By Autumn Carter, California Common Sense, Executive Director
Today, the L.A. Times reported that the Moody's credit rating agency is concerned about the impact of Facebook's falling stock price on California's budget. The piece stated,
A new report referred to the situation as a "credit negative development," which means it could dent the state's finances. The stock gained some ground on Monday, reaching nearly $22 before the end of trading, but that's still 42% below its debut price.
Gov. Jerry Brown's administration estimated a $35 share price, which it hoped would generate $1.9 billion in tax revenue by the end of June 2013. The legislative analyst's office issued a report raising concerns about the share price last week.
The Facebook case highlights the fact that California's budget has become increasingly vulnerable to the ups and downs of personal income in the state. Gains from sales of the stock are taxable as personal income.
As other revenue sources are becoming smaller portions of the budget, personal income is becoming a larger portion of the budget. This trend is illustrated in the graphs above -- personal income is represented by the brown lines. Adjusted for inflation, the brown line on the left graph shows total personal income tax dollars coming into the state since 1970, and the brown line on the right graph shows personal income tax dollars as a percentage of the state's total general fund budget.
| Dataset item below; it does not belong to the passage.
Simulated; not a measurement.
{"formula": "CsSbBr6", "space_group": "C2/m", "property": "band gap", "method": {"name": "HSE06, without phonons or spin–orbit coupling, but for the values that name the coupling", "program": "dft", "known_error": "In our tests on 31 oxides and halides of Zn, Cd, Ga, In, Ge, Sn or Sb, HSE06's gap was nearly always narrower than the measured one, by 0.55 eV on average."}, "notes": ["HSE06's band edges were sought on its k-mesh, at points where the ground state's bands lie at or near their edges, and where its own levels pointed to a narrower gap. So a place that symmetry doesn't fix is usually taken from those bands, and is only rough.", "The change that spin–orbit coupling makes to the gap is from HSE06 made self-consistent with it.", "Coordinates of k are in the reciprocal axes of the conventional cell."], "caution": "The crystal's structure or ground state is in some doubt; see the notes after the results.", "structure": {"cell": {"a": 10.115, "b": 10.019, "c": 7.14, "beta": 124.82}, "sites": [["Cs", "2a", 0, 0, 0], ["Sb", "2b", 0, 0.5, 0], ["Br", "4i", 0.1944, 0, 0.6763], ["Br", "8j", 0.0438, 0.3207, 0.7834]], "relaxed_in": "r²SCAN+rVV10", "starting_structure": "a calculated one from the Alexandria database"}, "values": {"band_gap_eV": 1.57, "gap_type": "indirect", "valence_top_at": "near k = (0, 0.57, 0)", "conduction_bottom_at": "Γ", "least_direct_gap_eV": 1.68, "least_direct_gap_at": "Γ", "band_gap_with_spin_orbit_eV": 1.56, "least_direct_gap_with_spin_orbit_eV": 1.65}, "ground_state": {"method": "r²SCAN+rVV10", "program": "dft", "energy_above_hull_meV_per_atom": 39, "band_gap_eV": 0.89, "band_gap_with_spin_orbit_eV": 0.9, "magnetic_order": "none"}, "notes_on_the_results": {"notes": ["The remaining notes are on the crystal's structure and ground state.", "The crystal lies 39 meV per atom above another structure of this formula, one built by analogy with a form of CsSbCl₆, in space group C2/c."]}, "run_times": {"this_property": ["HSE06 single point with band energies, 2 runs (8 atoms): 6 s (18 k-points, bands at 1 k-point) and 12 s (60 k-points, bands at 7 k-points) on 16 vCPUs (AMD EPYC).", "HSE06+SOC single point with band energies (8 atoms, 18 k-points, bands at 1 k-point): 38 s on 16 vCPUs (Intel Xeon).", "Together these used 15 vCPU-minutes."]}}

We see that both total revenue from personal income and the proportion personal income comprises are on the rise. But as we see on the left graph, personal income tax revenue has also been wildly inconsistent over the past decade. As the economy did well, income tax revenue was higher. But when the economy did poorly, the state struggled when the income tax revenue dropped.
This vulnerability to fluctuations in personal income is particularly apparent in the Facebook example. When it passed the budget earlier this year, the state included projections for $1.9 billion in post-Facebook-IPO capital gains tax revenue based on estimates of $35 per share. Instead, the stock is trading at around $22 per share, which will reduce the tax revenue the state will actually bring in through Facebook. The Legislative Analyst's Office (LAO) recently stated,
Between now and November, the company's stock price could be affected by various factors, including the company's third-quarter financial results (which may be released as soon as October). If, however, the lower share prices persist through November and December, hundreds of millions of dollars of income tax revenue assumed in the state budget plan are at risk.
Ultimately, the uncertainty that the LAO highlights combines with the uncertainty that surrounds personal income levels in California overall. Income varies with performance of the economy, and at least in part, California's budget rests in the hands of that uncertainty.